Sunday, January 15, 2012

I reserve the right to change my mind

I'm non committal these days. Some nights I'll pick out clothes to wear the following morning to work, but then when daybreak comes I end up going whichever direction I feel at the moment. And it may not be to wear tights and a skirt if I'm feeling cold and want to dress warm and cozy. My mood dictates my action and direction. Yesterday I had planned to string lights on my pergola, but after running around town all morning I was so tired when I returned home that I ended up spending the rest of the day on the couch. I accepted a birthday party invite earlier this month, although now I'm reconsidering going. Depends on what id rather do more when the time comes. Partying is not a priority. Although, it might be conducive to meeting someone interesting. Hmm, we'll see how interested I am in meeting someone new when the night of the party finally arrives.
There are very few things that I've made up my mind about and I'm perfectly okay with that.

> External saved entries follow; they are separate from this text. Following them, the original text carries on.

Simulation summary

Crystal  System  Theory  Remark  Result
bare (0001) face of ruthenium  reaction Hf(NMe2)4 → C8H23HfN4* + H* (by C-H scission; Hf(NMe2)4 = tetrakis(dimethylamido)hafnium) at a full inhibitor layer of CF3COOH (bound by CF3COOH → C2O2F3* + ½ H2; 6.3 per nm²), less one molecule per cell,, lateral cell area: 1.57 nm²  rev-vdW-DF2//r2SCAN+rVV10  not checked against measurements  apparent activation energy relative to the separated reactants 0.64 eV; transition-state energy difference between the inhibited and uninhibited surfaces (inhibited − uninhibited, each at its best site) 3.47 eV; ΔE, separated reactants → adsorbed products -0.63 eV
bare Mo(110)  reaction MoO2Br2 → MoO2Br* + Br* at a full inhibitor layer of acetylacetone (enol) (bound by Hacac → C5H7O2* + ½ H2; 3.3 per nm²), 1.54 nm² cell  rev-vdW-DF2//r2SCAN+rVV10  not checked against measurements; from a constrained structure, not a true saddle; the inhibitors move aside, over an unknown barrier; the top may be a constrained point on the way into the layer  apparent activation energy relative to the separated reactants 1.54 eV
a-MgSiO3  reaction Si-O + H2O → Si-OH + H-O of one molecule with one Si-O bond, attack on Si in one SiO4 unit, breaking a representative 1.61 Å bond to O with 1 Si and 3 Mg neighbors at 82°, 99° and 113° to that bond  rev-vdW-DF2 on r2SCAN+rVV10 geometries  barely checked against measurements; a learned potential made the glass; other bonds change too; probably about 0.2 eV too low, to judge by coupled cluster on molecules; the search is unsure in glasses with a metal; the attacked bond doesn't fully break  transition state energy E_TS (referenced to the free gas and pristine glass) 1.51 eV
amorphous SiO2 with 4.1 OH per nm²  reaction [C6H4N3]* + Mo(CO)6 → [C6H4N3]Mo(CO)5* + CO at a full inhibitor layer of benzotriazole (bound by benzotriazole + OH* → C6H4N3* + H2O; 2.1 per nm²), 1.45 nm² cell  HSE06-D3(BJ)//r2SCAN+rVV10  not checked against measurements; an unconfirmed saddle; one patch of a glass that a learned potential made; the slab has a lower form  apparent activation energy relative to the separated reactants 0.81 eV; activation barrier from the adsorbed state 1.59 eV
hydroxylated monoclinic HfO2(-111) with 2.3 terminal and 2.3 bridging OH/nm²  reaction O-Hf(C5H5)(NMe2)2* + O3 → O-Hf(C5H5)(NMe2)(NMeCH2-OOOH)* (oxidant's insertion; following O-H* + HfCp(NMe2)3 → O-Hf(C5H5)(NMe2)2* + HNMe2; the grafted Hf is bonded to two O of the surface), 1.31 nm² slab cell  r2SCAN+rVV10  not checked against measurements; a barrierless path may exist; a higher saddle may lie on the way; one determinant describes ozone poorly  TS energy vs. separated reactants -0.12 eV; reverse reaction barrier 2.03 eV
bare Cu(111)  reaction Hf(NMe2)4 → C8H23HfN4* + H* (by C-H scission; Hf(NMe2)4 = tetrakis(dimethylamido)hafnium) at a full inhibitor layer of ethanol (bound by EtOH → C2H5O* + ½ H2; 4.7 per nm²), less one molecule per cell,, 1.48 nm² cell  optB88-vdW//r2SCAN+rVV10  not checked against measurements; from a constrained structure, not a true saddle; the inhibitors move aside, over an unknown barrier  apparent activation energy relative to the separated reactants 0.27 eV; activation barrier from the adsorbed state 1.27 eV
amorphous silicon oxycarbide with 9% C and no H (modelled as Si42C10O64)  reaction Si-C + HF → Si-F + H-C of one molecule with one Si-C bond, at one 1.97 Å bond picked for a low transition state, with the attacked Si bonded to 2 O and 2 C, and the leaving C to 4 Si at angles of 84°, 104° and 129° to the bond  r2SCAN+rVV10  barely checked against measurements; the glass is a bond-switching model; probably about 0.2 eV too low, to judge by coupled cluster on molecules  transition state energy E_TS (referenced to the free gas and pristine glass) 0.72 eV; E_TS − E(lowest state of the molecule beside the bond) 1.29 eV
amorphous Si3N4 with 4.3 NH2 and 4.3 NH per nm²  reaction [C5H7O2]* + Ru(dmbd)(CO)3 → [C5H7O2]Ru(dmbd)(CO)2* + CO (Ru(dmbd)(CO)3 = tricarbonyl(2,3-dimethylbutadiene)ruthenium) at a full inhibitor layer of acetylacetone (enol) (bound by Hacac + NH2* → C5H7O2* + NH3; 3.4 per nm²), 1.16 nm² cell  r2SCAN+rVV10  not checked against measurements; an unconfirmed saddle; its edge-sharing tetrahedra may be unusually reactive; one patch of a glass that a learned potential made; the slab has a lower form  apparent activation energy relative to the separated reactants 1.01 eV; activation barrier from the adsorbed state 1.60 eV
amorphous Al2O3 with 7.2 OH/nm²  reaction O-H* + AlMe2(OiPr) → O-AlMe(OiPr)* + CH4 (AlMe2(OiPr) = isopropoxodimethylaluminium) at a full inhibitor layer of (dimethylamino)trimethylsilane (bound by SiMe3(NMe2) + H* → SiC3H9* + C2H7N; 2.7 per nm²), less one molecule per cell,, lateral cell area: 1.11 nm²  ωB97M-V//r2SCAN+rVV10  not checked against measurements; one patch of a glass that a learned potential made; the slab has a lower form  apparent activation energy relative to the separated reactants -1.63 eV; activation barrier from the adsorbed state 0.80 eV; transition-state energy difference between the inhibited and uninhibited surfaces (inhibited − uninhibited, each at its best site) 0.10 eV; ΔE, separated reactants → adsorbed products -2.81 eV; energy of the separated products relative to the separated reactants -3.69 eV
clean (100) surface of TiN  reaction WF6 → WF5* + F* at a full inhibitor layer of acetylacetone (enol) (bound by Hacac → C5H7O2* + ½ H2; 3.4 per nm²), lateral cell area: 1.78 nm²  optB88-vdW//r2SCAN+rVV10  not checked against measurements  apparent activation energy relative to the separated reactants 1.07 eV; transition-state energy difference between the inhibited and uninhibited surfaces (inhibited − uninhibited, each at its best site) 3.72 eV
organosilicate glass (SiCOH) with CH3/Si = 2/3 (Si27C18O45H54 model)  reaction Si-CH3 + H2 → Si-H + CH4 of one molecule with one Si-CH3 bond, attack on Si bonded to 3 O and 1 C, cleaving one 1.84 Å bond to C that carries 3 H and 1 Si, at 110°, 111° and 112° to that bond, site chosen for low TS energy  r2SCAN+rVV10  barely checked against measurements; the glass is a bond-switching model; other bonds change too; probably about 0.2 eV too low, to judge by coupled cluster on molecules  transition state energy E_TS (referenced to the free gas and pristine glass) 2.89 eV; E_TS − E(lowest state of the molecule beside the bond) 3.00 eV
bare (110) face of tungsten  reaction HfCp(NMe2)3 → Hf(C5H5)(NMe2)2* + NMe2* (HfCp(NMe2)3 = (cyclopentadienyl)tris(dimethylamido)hafnium) at a full inhibitor layer of ethanol (bound by EtOH → C2H5O* + ½ H2; 6.7 per nm²), lateral cell area: 1.48 nm²  optB88-vdW//r2SCAN+rVV10  not checked against measurements; from a constrained structure, not a true saddle; the inhibitors move aside, over an unknown barrier  apparent activation energy relative to the separated reactants 4.47 eV; activation barrier from the adsorbed state 5.44 eV; transition-state energy difference between the inhibited and uninhibited surfaces (inhibited − uninhibited, each at its best site) 6.71 eV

I prefer to fly by the seat of my pants, to wait and see where I'll be next, once I turn whatever corner I decide to take. I don't think life was meant to be written in ink anyway. Who truly has concrete plans? No one. What if tomorrow never comes? I want to have spent my days doing what I feel like doing and not living according to a plan that may or may not bring me joy, which, as far as I can see, is my raison d'etre. So all my plans are written in pencil. I don't have a do or die deadline to complete them. I'll get around to things when and if I feel like it, when it feels right. Or not at all. Thats life. I think it's best to take it day by day.

2 comments:

trE said...

I'm the planner who meets or exceeds her plan and rarely ever changes, but... when I do change my mind, it's way more extreme than the plan. I often wonder why that is, but now I've gotten so adapted, I don't even question it anymore.

Me said...

I have a 5 year plan. It's written in pencil and is subject to change at any moment. I mean, life is subject to change at any moment so I have to be flexible. I have goals I'd like to reach but the path I'm taking to get there is a little windy (sp?) . It's not a straight shot from point A to B. There are pit stops along the way, window shopping, and lots of curves, hills, and valleys. But I've never not gotten to where ever it is I've aimed to go. I enjoy it better when things aren't so strict and unwavering.